The maintenance of the nation's main communication artery for cargo-laden trucks, the Dhaka-Chattogram Highway, is getting costlier. The reason is that the multi-axle, multi-wheel cargo-laden trucks reportedly carry disproportionately more load than their permissible limits. The result is that the highway has been subjected to more pressure than it can withstand according to its design. Strangely though, rather than strictly monitoring and penalising overloading, the Roads and Highway Department (RHD) during the previous autocratic government bowed to the irrational demands of the transport owners and the so-called transport workers' union leaders. In consequence, the load limits for trucks with different types of axle were increased violating the norm.
Thus, the RHD allowed 2-axle trucks with 15-tonne capacity to carry 22 tonnes.
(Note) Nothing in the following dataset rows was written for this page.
First-principles data

Ba3TmRu2O9 (P63/mmc) / r2SCAN / field gradient Vzz (Ru) -9.43 ×10²¹ V/m² / field gradient's asymmetry (Ru) 0.00 / quadrupole coupling size (Ru) 105 MHz / highest NQR line (Ru) 31.5 MHz
Na2PbP2O7 (P-1) / r2SCAN + SOC / valence spin splitting 0.00 meV / valence spin splitting coefficient α 0.00 eV Å / conduction spin splitting 0.00 meV / conduction spin splitting coefficient α 0.00 eV Å
Ca2MgPt2In3 (No. 8) / r2SCAN / reflectance (450 nm) 52 % / reflectance (550 nm) 47 % / reflectance (633 nm) 53 % / reflectance (650 nm) 56 %
La4IrZn (No. 216) / r2SCAN / permittivity at 633 nm (ε1) -13 / permittivity at 633 nm (ε2) 21
CrNiGe (No. 189) / r2SCAN / field gradient Vzz (Cr) -0.66 ×10²¹ V/m² / field gradient's asymmetry (Cr) 0.15 / quadrupole coupling size (Cr) 2.38 MHz / highest NQR line (Cr) 1.19 MHz / field gradient Vzz (Ni) -1.40 ×10²¹ V/m² / field gradient's asymmetry (Ni) 0.92
L12 LuGa3 / r2SCAN / permittivity at 633 nm (ε1) -13 / permittivity at 633 nm (ε2) 35
Cr2Se2BrCl (No. 25) / r2SCAN+rVV10 / electron mass (along b) 0.21 m_e / electron mass (along a) 8.2 m_e / electron mass (along c) 12 m_e
Sr2CuGaO3S (No. 129) / r2SCAN / gap slope with pressure 89.2 meV/GPa / computed gap slope with log volume -9.15 eV / computed least direct gap slope with log volume -9.15 eV / hydrostatic bulk modulus 103 GPa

Similarly, the load limits for 3-axle, 4-axle and higher-axle tucks were also exceeded in contravention of international standards. However, the authorities of that time tried to justify their decision of raising load limits for trucks under consideration with the strange argument that it saved fuel, reduced the number of vehicles to carry the same amount of load and helped ease traffic tangles, saved time, etc. They even did come up with some figures to substantiate their claim.
Notably, a recently-conducted study by the RHD found that the magnitude of damage done to Dhaka-Chattogram Highway due to plying of overloaded trucks was estimated to be around Tk8.61 billion. The amount saved from allowing overloaded trucks to transport cargoes and their claimed use of less fuel were learnt to be deducted from the damage estimation. However, based on the data analysis of overloaded vehicles from Sitakundu Axle Load Station in FY 2023-24, the damage estimate for the entire 190-km Dhaka-Chattogram highway would grossly come to around Tk 12.31 billion.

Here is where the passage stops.